Engage or resist: design firms react

But how have designers and engineers reacted to the immense and much-scrutinised challenge set by the commander-in-chief?

Consistent with the rest of the country, Trump’s ideas have proven polarising in the design and construction sectors. Some, like the Third Mind Foundation’s Building the Border Wall competition, have sought to engage creatively (if not necessarily relevantly) with the project’s objectives.

Others, including advocacy group the Architecture Lobby, have prominently opposed and boycotted the project, imploring firms to refuse to work “in the service of xenophobia, discrimination and racism”, as the Architecture Lobby put it.

The Department of Homeland Security (DHS) launched its request-for-proposals (RFP) process earlier this year, with more than 350 design, construction and engineering companies registering their interest in bidding for the project.

Even so, relatively few that are listed have confirmed their participation while some, including Vinci, Raytheon and design firm Leo A Daly, have since removed themselves from consideration.

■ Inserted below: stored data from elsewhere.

DFT results

| compound | symmetry | system | method | work function φ [eV] |
|---|---|---|---|---|
| Si3TiV4 | I4/mcm | (101) facet, d_slab = 6.3 Å | LDA | 4.35 |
According to PBE0-D3(BJ)//ωB97X-D3(BJ), gas-phase negative ion formation via e⁻ + SbHF₂ → SbF₂⁻ + H (remark: not checked against measurements) has a thermodynamic threshold energy at 0 K of 1.26 eV.
According to ωB97M-V//ωB97X-D3(BJ), the gas-phase electron-impact dissociative ionization SnH₃(NH₂) + e⁻ → H⁺ + SnH₂(NH₂) + 2e⁻ (remark: not checked against measurements) has a thermodynamic threshold energy at 0 K of 16.53 eV.
According to B2GP-PLYP-D3(BJ)//ωB97X-D3(BJ), the gas-phase dissociative electron attachment e⁻ + SeHBr → SeH⁻ + Br (remark: not checked against measurements) has a thermodynamic threshold energy at 0 K of -0.04 eV.
According to ωB97M-V//ωB97X-D3(BJ), the gas-phase DEA channel B(OH)₃ + e⁻ → B(OH)₂⁻ + OH (remark: not checked against measurements) has a thermodynamic threshold energy at 0 K of 5.76 eV.
According to r2SCAN-D4//ωB97X-D3(BJ), the W⁺ + Cl⁻ ion-pair channel in gas-phase electron–WCl collisions (remark: not checked against measurements; includes a large, rough spin-orbit shift) has a thermodynamic threshold energy at 0 K of 8.59 eV.
According to CCSD(T)//ωB97X-D3(BJ), F⁻ production by DEA to gas-phase PHF₂ with PHF as the neutral fragment (remark: not checked against measurements) has a thermodynamic threshold energy at 0 K of 1.85 eV.
At the CCSD(T)//ωB97X-D3(BJ) level, Cl⁻ production by DEA to gas-phase ClCN with CN as the neutral fragment (parent molecule: cyanogen chloride) (remark: not checked against measurements) shows a thermodynamic threshold energy at 0 K of 0.78 eV.
At the B2GP-PLYP-D3(BJ)//ωB97X-D3(BJ) level, the gas-phase ion-pair formation e⁻ + InMe2(SH) → InMe(SH)⁺ + CH3⁻ + e⁻ (remark: not checked against measurements) shows a thermodynamic threshold energy at 0 K of 9.15 eV.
DFT results

crystal, case, method, remark, c-axis longitudinal acoustic velocity with piezoelectric stiffening [km s⁻¹]
wurtzite-type AlN with gallium substituted on 83.3% of the cation sites, "unstressed, disorder represented by a single Ga40Al8N48 quasirandom cell", DFT (r2SCAN), -, 8.49
wurtzite-type GaN with scandium substituted on 50% of the cation sites, "(0001) thin film under +1% biaxial strain, one quasirandom Ga24Sc24N48 supercell", DFT-LDA, not checked against measurements, 6.52
wurtzite-type ZnO with magnesium substituted on 50% of the cation sites, "(0001) thin film under +3% biaxial strain, one quasirandom Zn24Mg24O48 supercell", DFT (PBEsol), not checked against measurements, 6.02
"Ca and Si co-doped wurtzite AlN (8.33% and 8.33% of cation sites, respectively)", "unstressed, disorder represented by a single Al40Ca4Si4N48 quasirandom cell", DFT (PBEsol), -, 10.16
wurtzite-type Zn0.67Mg0.33O with beryllium substituted on 8.33% of the cation sites, "unstressed, disorder represented by a single Zn28Mg16Be4O48 quasirandom cell", r²SCAN+rVV10, not checked against measurements, 7.06
wurtzite-type AlN with gadolinium substituted on 16.7% of the cation sites, "(0001) thin film under +1% biaxial strain, one quasirandom Al40Gd8N48 supercell", DFT (r2SCAN), not checked against measurements, 8.40
wurtzite Al0.67Sc0.33N with Zn on 4.17% of the cation sites and Ti on 4.17% of the cation sites, "stress-free, one quasi-random Al28Sc16Ti2Zn2N48 cell", hybrid DFT (HSE06), -, 8.45
"Mg and Ti co-doped wurtzite AlN (12.5% and 12.5% of cation sites, respectively)", "unstressed, disorder represented by a single Al36Mg6Ti6N48 quasirandom cell", DFT-LDA, -, 9.44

Some architectural proposals have been less than sincere

As a result, it’s difficult to get much of an insight into which companies are actually responding to the solicitation in earnest, especially as some architectural proposals have been less than sincere.

Mexican design firm Estudio 3.14, for example, gained notoriety at the beginning of the year when it released a satirical design proposal for the ‘Prison Wall’, a bright pink border barrier (a Luis Barragán-inspired touch to satisfy Trump’s call for the wall to be “beautiful”) that is also designed to house a massive prison for undocumented immigrants and a manufacturing plant where said prisoners would work to help maintain the wall.

The American side of the border, meanwhile, accommodates a multi-storey shopping centre.

Despite the controversy miring the new administration and the polarised reaction to Trump’s border proposal, the preliminary stages of the wall plan are proceeding apace.

The deadline for design proposals passed at the end of March, and US Customs and Border Protection has announced its intention to award contracts to build border wall prototypes in the summer.

If the federal government is willing to pay for an “impenetrable” wall across a thousand miles of the US-Mexico border – to be completed by the end of 2020, according to a DHS report cited by Reuters in February – it will no doubt find design and construction firms willing to attempt it.

But with a project this complex and politically charged, the winning bidders may find themselves the recipients of a poisoned chalice rather than a golden opportunity.